You may have heard them called granny flats, casitas, in-law suites, backyard cottages, secondary units, or guest houses. The legal name in California is “accessory dwelling unit,” and the definition is very specific:

Independent
A separate front door — not a shared entry through the main home.
Fully equipped
A full kitchen, a full bathroom, and dedicated sleeping space.
On the same lot
Sits on the same parcel as a primary single-family or multifamily residence.
Legally permitted
Built under a city or county permit and inspected as a legal dwelling unit.

A guest room with a mini-fridge is not an ADU. A garage with a couch is not an ADU. The legal status — and the rental income, property-value lift, and financing options that come with it — only kicks in once it's permitted and inspected as an independent dwelling unit.

The Four Types of ADUs

California recognizes four ADU configurations. Most lots can host more than one — for example, a JADU plus a detached ADU, or a conversion ADU plus a new detached unit.

Detached ADU

A free-standing structure built somewhere else on the lot — usually in the backyard. Maximum privacy, fastest path to higher rent, and no shared walls with the main home.

  • Most flexible layout
  • Best resale appeal
  • Up to 1,200 sq ft in most CA cities

Attached ADU

An addition to the existing home — for example, a bump-out off the back or a unit above an existing garage. Shares one or more walls with the primary residence.

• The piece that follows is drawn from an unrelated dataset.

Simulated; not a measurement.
{"material": "amorphous Si₇₄H₂₀N₆ at 2.265 g/cm³", "nominal_atomic_percent": {"H": 20.0, "N": 6.0, "Si": 74.0}, "how_its_cells_were_made": "Learned potentials (NEPs) cooled 6 melts of about 115 atoms (starting temperature 2100 to 2300 K) at 19 to 300 K/ps, at the stated density. Of several coolings of each, the amorphous one of lowest energy was annealed by the learned potential PET-MAD. The amorphous ones were 5 from NEP89 and 1 from the NEP fitted to PBEsol. VASP, in r²SCAN+rVV10 without spin, then relaxed each glass's atoms at 0 K. Springs hindered gas molecules from forming while it was hot. The density is an input. So fast a quench leaves far more dangling bonds than a real film has, and the composition may really crystallise or unmix.", "cell": "Number 2 of 6. One cell's values scatter about the glass's.", "atoms_in_the_cell": {"H": 23, "N": 7, "Si": 86}, "structure": {"method": "A learned potential's quench, last relaxed in r²SCAN+rVV10 by our DFT code.", "cubic_cell_side_angstrom": 12.297, "positions_angstrom": {"H": [[6.83, 0.73, 10.56], [7.09, 2.74, 6.18], [2.72, 2.86, 8.02], [4.69, 2.02, 10.68], [6.53, 10.02, 9.89], [5.45, 1.09, 7.34], [1.43, 10.8, 11.38], [5.25, 12.21, 11.64], [6.32, 7.72, 8.79], [4.48, 8.95, 1.26], [5.23, 7.44, 10.02], [7.95, 3.72, 7.89], [3.81, 0.74, 8.26], [1.85, 5.41, 7.08], [4.32, 5.95, 7.8], [4.88, 11.12, 1.31], [5.2, 10.24, 11.67], [2.61, 3.03, 10.0], [4.5, 9.09, 8.9], [6.25, 2.3, 8.91], [7.97, 1.02, 7.76], [5.33, 4.09, 8.83], [11.99, 2.54, 10.17]], "N": [[9.64, 11.76, 5.62], [1.14, 1.49, 0.67], [8.59, 10.25, 3.48], [8.65, 0.33, 8.06], [2.85, 7.06, 5.36], [10.49, 3.18, 7.99], [8.7, 2.35, 9.91]], "Si": [[4.97, 10.53, 6.22], [9.43, 0.82, 9.55], [4.25, 1.27, 2.51], [2.73, 0.73, 0.76], [4.32, 9.84, 4.11], [8.84, 11.22, 7.08], [8.05, 8.9, 4.48], [11.68, 1.06, 10.17], [10.95, 10.74, 12.15], [6.99, 2.15, 10.19], [0.68, 11.63, 5.31], [1.5, 8.18, 5.41], [8.22, 0.41, 0.87], [11.99, 3.94, 8.55], [1.9, 4.58, 2.24], [8.94, 11.62, 11.22], [11.99, 2.94, 4.69], [1.33, 1.55, 5.55], [10.16, 1.69, 1.11], [5.9, 6.41, 4.53], [4.06, 9.46, 12.22], [10.24, 3.0, 6.27], [8.68, 4.83, 3.34], [10.06, 8.75, 5.74], [9.07, 3.68, 8.87], [5.34, 4.35, 3.81], [8.2, 5.51, 12.14], [7.11, 9.69, 6.47], [3.95, 3.59, 2.17], [7.63, 10.86, 2.19], [2.29, 6.24, 10.3], [7.02, 5.85, 6.54], [3.54, 1.66, 4.85], [0.75, 4.89, 4.17], [5.2, 4.77, 7.52], [9.35, 1.1, 5.16], [2.04, 10.11, 4.19], [1.01, 3.26, 0.53], [11.95, 0.62, 0.12], [8.99, 4.88, 5.62], [2.83, 6.75, 2.03], [3.21, 12.08, 9.22], [2.49, 4.02, 11.1], [5.25, 0.54, 5.97], [7.15, 3.05, 3.21], [0.93, 10.06, 2.12], [7.44, 7.79, 7.82], [6.82, 7.04, 1.02], [6.68, 3.62, 11.94], [4.62, 6.44, 0.57], [0.98, 0.27, 8.78], [9.97, 5.33, 1.51], [11.42, 6.15, 8.09], [0.91, 7.31, 8.85], [1.6, 9.1, 7.59], [7.13, 1.69, 5.1], [2.42, 5.38, 5.7], [10.05, 10.64, 4.34], [6.5, 1.94, 1.28], [10.97, 8.63, 11.08], [3.68, 10.04, 8.12], [10.52, 6.54, 6.03], [0.09, 10.83, 7.46], [7.61, 6.95, 3.2], [11.8, 11.63, 3.27], [9.25, 8.27, 9.4], [1.35, 2.36, 7.73], [4.5, 4.22, 0.02], [0.31, 6.98, 11.39], [11.06, 7.29, 2.23], [7.8, 9.71, 10.62], [5.38, 11.38, 2.69], [9.97, 8.89, 0.93], [10.79, 1.48, 3.3], [11.4, 4.93, 10.71], [0.83, 7.81, 1.31], [12.02, 6.96, 4.37], [4.11, 3.79, 5.68], [4.07, 7.54, 10.94], [10.35, 9.72, 7.86], [2.23, 10.8, 0.35], [7.65, 9.13, 0.56], [3.93, 7.49, 4.06], [4.11, 0.73, 11.18], [9.39, 5.79, 9.94], [11.05, 3.7, 0.35]]}}, "density": {"method": "It's an input.", "g_per_cm3": 2.26}, "pressure": {"method": "The static pressure at that density, in r²SCAN+rVV10 by our DFT code.", "known_error": "It was within 1.5 GPa of VASP's in 19 films. It depends on the quench, and isn't a prediction of a deposited film's stress.", "gpa": 3.2}, "thermal_conductivity": {"method": "Calculated by the harmonic theory of Allen and Feldman, in r²SCAN+rVV10 without spin, by our plane-wave PAW DFT code. That relaxed the cell's atoms again at its volume, to 0.003 eV/Å, and found its force constants by perturbation theory, at 500 eV and the k-point (¼, ¼, ¼). They were interpolated to 4×4×4 wavevectors. The long-ranged forces of the Born charges are left out in this cell, where the filled and empty levels at that k-point, which may be a defect's, lie within 0.5 eV, and the levels there are smeared by 0.05 eV. A mode's diffusivity sums its couplings to the others by the heat flux, and we gave that sum's delta function a Gaussian's standard deviation of 1.2 meV, which is four spacings of the lower half of the modes. The modes have Bose–Einstein statistics, and the structure is frozen at every temperature. Anharmonicity, the long free paths of sound waves, any electrons' heat and a film's interfaces are left out.", "known_error": "It failed its check, and can read far too low. For 17 films of silicon nitride, silicon and carbon at room temperature, it gave a median 0.7 of the measured value, and 0.4 to 1.0 for eight in ten. It told them apart no better than one constant does. Hydrogenated silicon came out at a third of the measured value, and a bulk diamond-like carbon at under a tenth. Three carbon films read 0.8 to 1.5 at room temperature, and 0.4 to 0.9 at 100 K.", "at_300_k_w_per_m_k": 0.631, "along_x_y_and_z_at_300_k_w_per_m_k": [0.577, 0.714, 0.602], "by_temperature_w_per_m_k": {"100 K": 0.378, "150 K": 0.493, "200 K": 0.562, "250 K": 0.604, "300 K": 0.631, "400 K": 0.661, "500 K": 0.677, "600 K": 0.686}}, "run_times": ["r²SCAN+rVV10 relaxation, perturbation theory and Allen–Feldman sums in our DFT code (116 atoms): 1,531 s on 16 vCPUs (AMD EPYC)."]}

  • Lower foundation costs
  • Shared utility runs
  • Up to 50% of primary home size

Conversion ADU

Existing space reborn — a garage, basement, or accessory building turned into a legal independent unit. Conversions usually have the lowest cost per square foot.

  • No new foundation needed
  • No replacement parking required
  • Often the fastest to permit

Junior ADU (JADU)

A unit up to 500 sq ft carved out of an existing single-family home. Must have an efficiency kitchen and may share a bathroom with the main home (per AB 1154 / SB 543).

  • Up to 500 sq ft interior
  • Owner occupancy only if sanitation is shared
  • Cannot be a short-term rental
Not sure which type fits your lot? Sketch your property in our design tool — it shows what fits inside your setbacks before you commit to a layout.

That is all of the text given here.